TEXT BLOCK Block Start
Hi Team, While executing a query on the query con...
# troubleshooting
a
Hi Team, While executing a query on the query console -
select * from packages_test limit 10
, it's giving different results on different execution i.e. 1 record and 10 records alternatively. Could anyone please help with this issue? Thanks
n
Hi @Awadesh Kumar: if you have replication enabled on your table, the query may get routed to a different replica each time. Ideally, all replicas should be consistent and you should see the same query results. But there may be a difference of a few records now and then, depending on how fast each server is consuming.
What is your replication factor for your table? What source are you consuming from?
a
We are consuming from Kafka and replication is 2
Copy code
"segmentsConfig": {
      "schemaName": "packages_test",
      "replication": "2",
      "timeColumnName": "updated_at",
      "replicasPerPartition": "2"
    }
Any possible reason for replica inconsistency?
n
hmm kafka is typically more stable consumption-wise. do you have upserts enabled? also, please double check that IdealState (IS) and External view (EV) match for this table.
a
yes, upsert is enabled.
Also, both IS and EV are the same for this table except for one field -
"BUCKET_SIZE": "0"
is present in EV but not in IS. not sure if it can cause any issues.
n
I don't think BUCKET_SIZE is going to cause the issue. which version of pinot are you using? I know that there were some upsert related issues that were recently fixed, that could lead to inconsistent query results. can you try your query with `option(skipUpsert=true)`s and see if you get consistent results?
a
Getting the same issue with this query as well -
select * from packages_test limit 10 option(skipUpsert=true)
we are using pinot version - 0.10.0
n
oh that's weird. are both of the replicas ingesting data ? or is one of them stuck ?
a
@Navina we have two server pods that are up and running. How can we check replicas ingesting/stuck?
TEXT BLOCK Block End
THE PROBLEM:
Using the troubleshooting thread about packages_test, answer these short questions.
1. How many records does the query return on its alternating executions?
2. Which field is present in EV but not in IS?
3. What version of pinot is in use?
DATA EXTRACTS Block Start
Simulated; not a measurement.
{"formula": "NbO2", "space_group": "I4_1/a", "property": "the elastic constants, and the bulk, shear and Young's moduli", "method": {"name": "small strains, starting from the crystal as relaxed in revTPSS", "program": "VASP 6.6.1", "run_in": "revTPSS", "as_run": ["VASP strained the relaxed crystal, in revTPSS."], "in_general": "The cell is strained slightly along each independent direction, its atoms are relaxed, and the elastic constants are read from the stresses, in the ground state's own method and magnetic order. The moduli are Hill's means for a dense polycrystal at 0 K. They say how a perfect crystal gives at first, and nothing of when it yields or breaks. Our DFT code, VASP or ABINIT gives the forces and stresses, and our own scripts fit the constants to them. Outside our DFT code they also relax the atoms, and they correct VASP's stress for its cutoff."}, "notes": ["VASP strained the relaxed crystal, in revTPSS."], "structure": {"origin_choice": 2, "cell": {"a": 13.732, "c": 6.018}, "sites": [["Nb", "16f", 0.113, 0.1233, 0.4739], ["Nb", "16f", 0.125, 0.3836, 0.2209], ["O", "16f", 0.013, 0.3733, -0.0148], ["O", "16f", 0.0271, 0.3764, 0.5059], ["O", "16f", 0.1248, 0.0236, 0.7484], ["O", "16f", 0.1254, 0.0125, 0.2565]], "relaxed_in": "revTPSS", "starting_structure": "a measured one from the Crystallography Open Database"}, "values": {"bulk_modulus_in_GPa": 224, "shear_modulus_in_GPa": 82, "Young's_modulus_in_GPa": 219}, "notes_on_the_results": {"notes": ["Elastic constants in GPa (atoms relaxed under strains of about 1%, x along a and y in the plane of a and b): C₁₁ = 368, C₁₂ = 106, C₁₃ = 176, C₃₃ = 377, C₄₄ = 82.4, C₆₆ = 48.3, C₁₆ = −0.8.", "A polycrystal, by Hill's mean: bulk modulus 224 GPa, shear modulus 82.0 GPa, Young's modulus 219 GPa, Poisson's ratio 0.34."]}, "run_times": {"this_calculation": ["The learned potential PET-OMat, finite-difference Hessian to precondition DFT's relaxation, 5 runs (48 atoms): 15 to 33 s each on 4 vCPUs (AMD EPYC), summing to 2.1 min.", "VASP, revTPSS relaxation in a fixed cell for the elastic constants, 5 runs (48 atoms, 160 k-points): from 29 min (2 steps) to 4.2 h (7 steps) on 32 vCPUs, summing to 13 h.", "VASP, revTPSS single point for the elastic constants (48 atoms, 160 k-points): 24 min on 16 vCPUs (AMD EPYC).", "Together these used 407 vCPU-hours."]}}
DATA EXTRACTS Block End
DATA EXTRACTS Block Start
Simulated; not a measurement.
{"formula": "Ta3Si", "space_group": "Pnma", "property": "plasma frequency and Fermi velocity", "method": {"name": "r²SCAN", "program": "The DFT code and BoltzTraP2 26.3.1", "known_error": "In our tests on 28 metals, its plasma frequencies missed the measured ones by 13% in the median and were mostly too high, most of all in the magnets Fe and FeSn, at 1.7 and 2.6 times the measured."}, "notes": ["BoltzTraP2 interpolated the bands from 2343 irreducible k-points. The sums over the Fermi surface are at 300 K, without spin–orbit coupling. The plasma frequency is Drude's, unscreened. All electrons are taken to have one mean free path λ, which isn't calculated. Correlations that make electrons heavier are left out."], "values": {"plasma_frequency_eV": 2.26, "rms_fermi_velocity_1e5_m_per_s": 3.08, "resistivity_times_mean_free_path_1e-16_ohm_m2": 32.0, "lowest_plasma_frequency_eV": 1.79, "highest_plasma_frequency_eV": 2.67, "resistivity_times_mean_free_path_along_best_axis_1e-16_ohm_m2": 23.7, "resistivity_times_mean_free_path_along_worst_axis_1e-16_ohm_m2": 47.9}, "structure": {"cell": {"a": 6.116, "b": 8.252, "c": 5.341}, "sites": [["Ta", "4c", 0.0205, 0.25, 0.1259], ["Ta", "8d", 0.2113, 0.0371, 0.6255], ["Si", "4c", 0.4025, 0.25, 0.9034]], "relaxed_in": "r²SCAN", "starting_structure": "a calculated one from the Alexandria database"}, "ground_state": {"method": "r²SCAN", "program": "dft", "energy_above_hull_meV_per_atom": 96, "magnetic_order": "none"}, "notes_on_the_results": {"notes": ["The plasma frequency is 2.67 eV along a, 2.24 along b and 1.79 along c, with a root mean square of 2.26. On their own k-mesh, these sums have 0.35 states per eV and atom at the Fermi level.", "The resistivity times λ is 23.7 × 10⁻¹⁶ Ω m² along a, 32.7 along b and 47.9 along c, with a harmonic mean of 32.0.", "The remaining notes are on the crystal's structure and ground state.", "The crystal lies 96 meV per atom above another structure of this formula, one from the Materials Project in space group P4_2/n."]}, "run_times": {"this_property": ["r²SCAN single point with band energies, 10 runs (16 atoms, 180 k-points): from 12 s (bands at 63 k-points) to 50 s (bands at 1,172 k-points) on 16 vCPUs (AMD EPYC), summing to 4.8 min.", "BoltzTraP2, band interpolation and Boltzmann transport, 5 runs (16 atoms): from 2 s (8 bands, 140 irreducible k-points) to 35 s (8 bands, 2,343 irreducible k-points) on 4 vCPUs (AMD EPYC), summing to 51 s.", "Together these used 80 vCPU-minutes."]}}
DATA EXTRACTS Block End
DATA EXTRACTS Block Start
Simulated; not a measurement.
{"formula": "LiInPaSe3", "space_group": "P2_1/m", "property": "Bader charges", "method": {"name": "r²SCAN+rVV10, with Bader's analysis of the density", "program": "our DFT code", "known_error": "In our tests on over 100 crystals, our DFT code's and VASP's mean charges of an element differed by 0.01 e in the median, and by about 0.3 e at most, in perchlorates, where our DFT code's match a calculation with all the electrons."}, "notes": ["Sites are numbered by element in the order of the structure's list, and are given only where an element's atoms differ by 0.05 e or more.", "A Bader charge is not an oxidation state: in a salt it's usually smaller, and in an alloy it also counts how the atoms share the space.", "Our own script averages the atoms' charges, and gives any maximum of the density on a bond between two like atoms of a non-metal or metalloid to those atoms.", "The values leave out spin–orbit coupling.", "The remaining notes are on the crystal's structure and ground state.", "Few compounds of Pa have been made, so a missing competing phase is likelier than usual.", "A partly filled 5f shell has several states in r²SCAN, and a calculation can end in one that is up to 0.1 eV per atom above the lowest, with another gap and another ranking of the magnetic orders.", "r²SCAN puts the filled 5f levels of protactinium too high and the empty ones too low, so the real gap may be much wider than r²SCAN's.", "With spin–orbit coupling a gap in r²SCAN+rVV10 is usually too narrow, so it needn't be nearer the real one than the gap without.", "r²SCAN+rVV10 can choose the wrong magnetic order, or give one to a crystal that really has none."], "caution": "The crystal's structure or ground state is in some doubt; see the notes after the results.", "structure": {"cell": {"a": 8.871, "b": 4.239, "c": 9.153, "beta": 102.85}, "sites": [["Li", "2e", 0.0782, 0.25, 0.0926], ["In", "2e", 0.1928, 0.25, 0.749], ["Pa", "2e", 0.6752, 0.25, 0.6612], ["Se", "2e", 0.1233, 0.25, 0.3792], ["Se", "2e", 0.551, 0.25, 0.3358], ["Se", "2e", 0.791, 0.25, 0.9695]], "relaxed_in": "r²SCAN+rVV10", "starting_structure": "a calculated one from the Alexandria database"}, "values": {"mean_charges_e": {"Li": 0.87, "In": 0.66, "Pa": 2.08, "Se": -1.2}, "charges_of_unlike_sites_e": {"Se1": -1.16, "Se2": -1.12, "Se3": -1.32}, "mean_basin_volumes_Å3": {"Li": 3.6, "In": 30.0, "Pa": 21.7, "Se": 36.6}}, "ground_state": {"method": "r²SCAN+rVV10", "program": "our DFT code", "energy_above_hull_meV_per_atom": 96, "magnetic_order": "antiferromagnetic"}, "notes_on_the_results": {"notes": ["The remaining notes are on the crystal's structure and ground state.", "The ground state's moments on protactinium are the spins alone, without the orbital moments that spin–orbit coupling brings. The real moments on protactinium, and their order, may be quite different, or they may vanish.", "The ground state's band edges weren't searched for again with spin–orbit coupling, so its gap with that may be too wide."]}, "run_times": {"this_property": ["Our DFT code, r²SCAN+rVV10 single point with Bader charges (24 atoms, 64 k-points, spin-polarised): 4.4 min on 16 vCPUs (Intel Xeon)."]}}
DATA EXTRACTS Block End
SOLUTION TO THIS TASK:
1. 1 record and 10 records, alternately.
2. "BUCKET_SIZE": "0"
3. 0.10.0